** What to do **
From the data below, restate every line word for word.

___ Material provided ___

S -7.927 -0.919 -4.73
S -4.782 -0.919 -4.75
S -19.024 1.825 -4.731
S -15.867 1.802 -4.749
S -9.501 1.805 -4.749
W -12.692 -7.319 -3.239
W -20.579 -4.596 -3.213
W -17.429 -4.581 -3.17
W -14.263 -4.577 -3.179
W -7.93 -4.581 -3.181
W -11.097 -4.545 -3.214
W -22.183 -1.828 -3.239
W -19.023 -1.838 -3.179
W -15.853 -1.834 -3.161
W -12.686 -1.825 -3.17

___

** Result for this exercise **
S -7.927 -0.919 -4.73
S -4.782 -0.919 -4.75
S -19.024 1.825 -4.731
S -15.867 1.802 -4.749
S -9.501 1.805 -4.749
W -12.692 -7.319 -3.239
W -20.579 -4.596 -3.213
W -17.429 -4.581 -3.17
W -14.263 -4.577 -3.179
W -7.93 -4.581 -3.181
W -11.097 -4.545 -3.214
W -22.183 -1.828 -3.239
W -19.023 -1.838 -3.179
W -15.853 -1.834 -3.161
W -12.686 -1.825 -3.17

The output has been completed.